I need to calculate the weighted average value using the elastic search, I can't change the structure of the documents. If we assume that there are 2 indexed documents.
The first document
const doc1 = {
"id": "1",
"userId: "2",
"scores" : [
{
"name": "score1",
"value": 93.0
},
{
"name": "score2",
"value": 90.0
},
{
"name": "score3",
"value": 76.0
}
],
"metadata": {
"weight": 130
}
}
Second document
const doc2 = {
"id": "2",
"userId: "2",
"scores" : [
{
"name": "score1",
"value": 80.0
},
{
"name": "score2",
"value": 70.0
},
{
"name": "score3",
"value": 88.0
}
],
"metadata": {
"weight": 50
}
}
Calculations should be done by the following formula:
score1Avg = (doc1.scores['score1'].value * doc1.metadata.weight +
doc2.scores['score1'].value * doc2.metadata.weight)/(doc1.weight+doc2.weight)
score2Avg = (doc1.scores['score2'].value * doc1.metadata.weight +
doc2.scores['score2'].value * doc2.metadata.weight)/(doc1.weight+doc2.weight)
score3Avg = (doc1.scores['score3'].value * doc1.metadata.weight +
doc2.scores['score3'].value * doc2.metadata.weight)/(doc1.weight+doc2.weight)
I tried something with nested type for mapping scores
, but I can't access the parent document field metadata.weight
. How this should be approached, should I use nested type mapping or this can be done in some other way without that?

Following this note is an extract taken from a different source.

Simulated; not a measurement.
{"step": "NH2* + O* → NH* + OH*", "face": "Co(0001)", "about": "Part of a network of reactions for the thermal atomic layer deposition of Co on itself. The slab was cut from the crystal at rev-vdW-DF2's lattice (a = 2.478, c = 4.003 Å), and is 6.0 Å thick, with its lowest 50% of atoms held. It's a magnet in rev-vdW-DF2, with up to 1.7 μB on an atom, and the learned potentials that proposed its structures take no spin. In rev-vdW-DF2's tests of this slab with Cl, CO and an adatom, a finer k-mesh than the energies' moved an energy of adsorption by up to 0.02 eV (1.2%), a wider cell (where the site was the same) by 0.01 eV (0.7%), and more held layers by 0.02 eV (0.9%), where the percentages are of those energies' mean size. r²SCAN+rVV10 makes the clean slab a stronger magnet than rev-vdW-DF2 does (1.80 μB an atom against 1.67), and can stand apart on it: counted from CH₄ and H₂, it puts a C atom 0.67 eV higher, against at most 0.13 on the pure metals without spin.", "method": "Plane-wave PAW DFT in our DFT code. rev-vdW-DF2 made the structures and vibrations, from starts that learned potentials proposed, and r²SCAN+rVV10, optB88-vdW and RPBE are single points on those structures. optB88-vdW is close kin to rev-vdW-DF2, so their agreement shows little, and RPBE has no dispersion, so it binds large fragments too weakly. A star marks what is adsorbed. Each fragment is alone in its cell on a clean face, where a film that grows is crowded and rough. Energies are electronic, with no zero-point energy unless they say so. The slab is Co64, with its lowest 32 atoms held, in a cell of 0.85 nm² by 22.5 Å, with a dipole correction. Its k-mesh is 2×2 shifted for structures and 3×3 shifted for energies, which are extrapolated from a Gaussian smearing of 0.2 eV. Each energy had a search for lower electronic states. rev-vdW-DF2's also tested for a magnet, and the other methods have spin only where it found one. Reactants and products are each at their lowest found, and apart, from runs that aren't among those timed here. Atoms count as bonded within 1.22 times the sum of their covalent radii plus 0.1 Å, and hollows of different stacking aren't told apart.", "search": "The learned potential PET-MAD began 18 scans and 40 guesses with the bonds half made, and refined the lowest, which it also tried at 24 other places. Another learned potential climbed from 32 copies of the lowest tops. DFT tried 3 of the lowest paths, and a lower one may exist. Moves between sites and conformers are taken to be faster than the step. One calculator jumped between all these structures, which is the likely cause of any warning on its trajectory's energy.", "known_errors": ["Against 15 barriers of small molecules on Ru, Rh, Ir and NiAl, derived from measurements (three are those of functionals that match molecular beams, one of them RPBE), the mean absolute error was 0.41 eV (46% of the mean size) in rev-vdW-DF2, 0.50 (55%) in r²SCAN+rVV10, 0.35 (39%) in optB88-vdW and 0.16 (18%) in RPBE. On average rev-vdW-DF2 put the 7 from the gas 0.56 eV (77%) too low, the 5 splittings on the surface 0.29 eV (31%) too low and the 3 recombinations 0.28 eV (22%) too high. In rev-vdW-DF2, 29 differences between them of over 0.2 eV (0.87 on average) were 58% off, and 86% had the right sign. So rev-vdW-DF2 missed our pass mark (0.2 eV and 25%, with differences under 50% off and 85% right in sign). RPBE met it. Trends between faces are barely tested. No measured case had a halogen, a precursor or a large ligand, or was on Mo or a silicide.", "A random 162 steps were searched again on PET-MAD alone, about three times as hard and from another seed. In rev-vdW-DF2 its top was over 0.1 eV lower (about 14% of a typical barrier) in 24, and that much higher in 11. Only 10 of the lower ones were converged saddles that lead to the products, and those were at most 0.5 eV lower.", "As a test of the program alone, VASP made r²SCAN+rVV10 single points on the same structures for 83 steps of smaller fragments without spin. Its barriers differed from our DFT code's by a mean 0.003 eV (0.5% of their mean size), and by at most 0.01."], "outcome": "The top is a saddle that was converged on DFT's forces, with a negative curvature along its mode. DFT relaxations from its two sides gave the structures before and after it.", "top_above_the_reactants_eV": {"rev-vdW-DF2": 0.82, "r²SCAN+rVV10": 0.69, "optB88-vdW": 0.89, "RPBE": 0.91, "range": "0.22 eV, 27% of their mean size (0.20 eV without RPBE)"}, "reaction_energy_eV": {"rev-vdW-DF2": -0.16, "r²SCAN+rVV10": -0.19, "optB88-vdW": -0.13, "RPBE": -0.05, "range": "0.14 eV, 106% of their mean size (0.06 eV without RPBE)", "signs": "agree"}, "rates": {"about": "By transition-state theory, at kT/h over the highest in free energy of the top and the two sides, with no tunnelling, diffusion or count of equivalent paths. Where two fragments meet, a constant is per site, and is to be multiplied by both coverages. The adsorbate's atoms vibrate harmonically on a rigid slab, with imaginary modes and those under 50 cm⁻¹ raised to that, which understates the entropy of what is loosely bound.", "°C": [200, 300, 400], "forward": {"rev-vdW-DF2_zero_point_change_to_the_top_eV": -0.16, "rev-vdW-DF2_prefactor_over_the_top_at_300_°C_per_s": "4.5e+12", "log10_rate_constant_per_s": {"rev-vdW-DF2": [5.6, 6.8, 7.7], "r²SCAN+rVV10": [7.0, 8.0, 8.8], "optB88-vdW": [4.8, 6.2, 7.2], "RPBE": [4.7, 6.1, 7.1], "range": [2.3, 1.9, 1.7], "range_without_RPBE": [2.2, 1.8, 1.6]}}, "backward": {"rev-vdW-DF2_zero_point_change_to_the_top_eV": -0.13, "rev-vdW-DF2_prefactor_over_the_top_at_300_°C_per_s": "6.5e+12", "log10_rate_constant_per_s": {"rev-vdW-DF2": [3.7, 5.3, 6.4], "r²SCAN+rVV10": [4.8, 6.2, 7.2], "optB88-vdW": [3.3, 4.9, 6.1], "RPBE": [4.0, 5.6, 6.7], "range": [1.5, 1.3, 1.1], "range_without_RPBE": [1.5, 1.3, 1.1]}}}, "in_rev-vdW-DF2": {"apart": {"NH2*": "N to 2 Co", "O*": "O to 3 Co", "NH*": "N to 3 Co", "OH*": "O to 3 Co"}, "along_the_path": {"before": {"eV_against_the_top_on_the_structures_mesh": -0.88, "parting_N1–H3_Å": 1.03, "forming_H3–O4_Å": 2.55, "bonded": "N to 2 Co; O to 3 Co"}, "top": {"eV_against_the_top_on_the_structures_mesh": 0.0, "parting_N1–H3_Å": 1.35, "forming_H3–O4_Å": 1.22, "bonded": "N to 3 Co; O to 3 Co"}, "after": {"eV_against_the_top_on_the_structures_mesh": -0.88, "parting_N1–H3_Å": 4.04, "forming_H3–O4_Å": 0.97, "bonded": "N to 3 Co; O to 3 Co"}}, "at_the_top": {"bonds_to_the_slab_Å": {"N1–Co(s)": [1.91, 1.98, 2.02], "O4–Co(s)": [1.9, 1.95, 2.08]}, "own_bonds_Å": {"N1–H2": 1.03, "N1–H3": 1.35, "H3–O4": 1.22}, "bader_charge_e": -1.33, "bader_charges_e": {"N1": -1.19, "H2": 0.38, "H3": 0.52, "O4": -1.04}, "work_function_eV": {"clean": 5.21, "with_it": 4.97}, "d_band_centre_of_the_bonded_atoms_when_clean_eV": -1.39, "moment_of_the_cell_μB": {"clean": 106.89, "with_it": 106.85}, "largest_move_of_a_slab_atom_Å": 0.12, "wavenumbers_cm-1": "1485i 234 311 321 447 491 510 638 707 1036 1501 3336", "structure_Å": "N1 0.00 0.00 1.37; H2 -0.13 0.49 2.26; H3 0.62 -1.17 1.66; O4 1.22 -2.19 1.35; Co(s) -1.25 -0.66 0.08; Co(s) 1.40 -0.59 0.03; Co(s) 0.08 1.49 0.07; Co(s) 0.02 -2.88 0.04; Co(s) 2.58 -2.81 0.10"}}, "run_times": ["a search for a fragment's poses with the learned potential PET-MAD (67 atoms): 68 s on 16 vCPUs (AMD EPYC).", "a search for a step's saddles with the learned potential PET-MAD (68 atoms): 419 s on 16 vCPUs (Intel Xeon).", "rev-vdW-DF2 search for a saddle and its ends in our DFT code, with the learned potential PET-MAD choosing the steps, 2 runs (68 atoms): 872 to 889 s each on 16 vCPUs (AMD EPYC, Intel Xeon).", "rev-vdW-DF2 relaxation of a slab in our DFT code (64 atoms): 82 s on 16 vCPUs (Intel Xeon).", "rev-vdW-DF2 single point on a slab in our DFT code, with a search for lower electronic states, 3 runs (64 to 68 atoms): 138 to 294 s each on 16 vCPUs (AMD EPYC, Intel Xeon).", "r²SCAN+rVV10 single point on a slab in our DFT code, with a search for lower electronic states, 2 runs (64 to 68 atoms): 241 to 385 s each on 16 vCPUs (AMD EPYC).", "optB88-vdW single point on a slab in our DFT code, with a search for lower electronic states, 2 runs (64 to 68 atoms): 180 to 277 s each on 16 vCPUs (AMD EPYC, Intel Xeon).", "RPBE single point on a slab in our DFT code, with a search for lower electronic states, 2 runs (64 to 68 atoms): 124 to 249 s each on 16 vCPUs (AMD EPYC, Intel Xeon).", "searches for saddles and their ends with a learned potential, and not DFT (68 atoms): 7 s on one shared H100.", "rev-vdW-DF2 force constants of an adsorbate by finite differences in our DFT code (68 atoms): 386 s on 16 vCPUs (AMD EPYC)."]}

Edit: I ended up storing scores element as separated documents. Instead of doc1, now I have the following documents.
{
"id": "1",
"userId: "2",
"score": {
"name": "score1",
"value": 93.0
},
"metadata": {
"weight": 130
}
}
{
"id": "1",
"userId: "2",
"score": {
"name": "score2",
"value": 90.0
},
"metadata": {
"weight": 130
}
}
{
"id": "1",
"userId: "2",
"score": {
"name": "score3",
"value": 76.0
},
"metadata": {
"weight": 130
}
}
And the query is:
GET /scores/_search
{
"size": 0,
"aggs": {
"group_by_score_and_user": {
"composite": {
"sources": [
{
"scoreName": {
"terms": {
"field": "score.name.keyword"
}
}
},{
"userId": {
"terms": {
"field": "userId.keyword"
}
}
}
]
},
"aggs": {
"avg": {
"weighted_avg": {
"value":{ "field": "score.value" },
"weight":{ "field": "metadata.weight" }
}
}
}
}
}
}
Btw, the query with the script approach against 5k documents takes 120 ms on average compared to this which takes about 35-40 ms over 100k documents.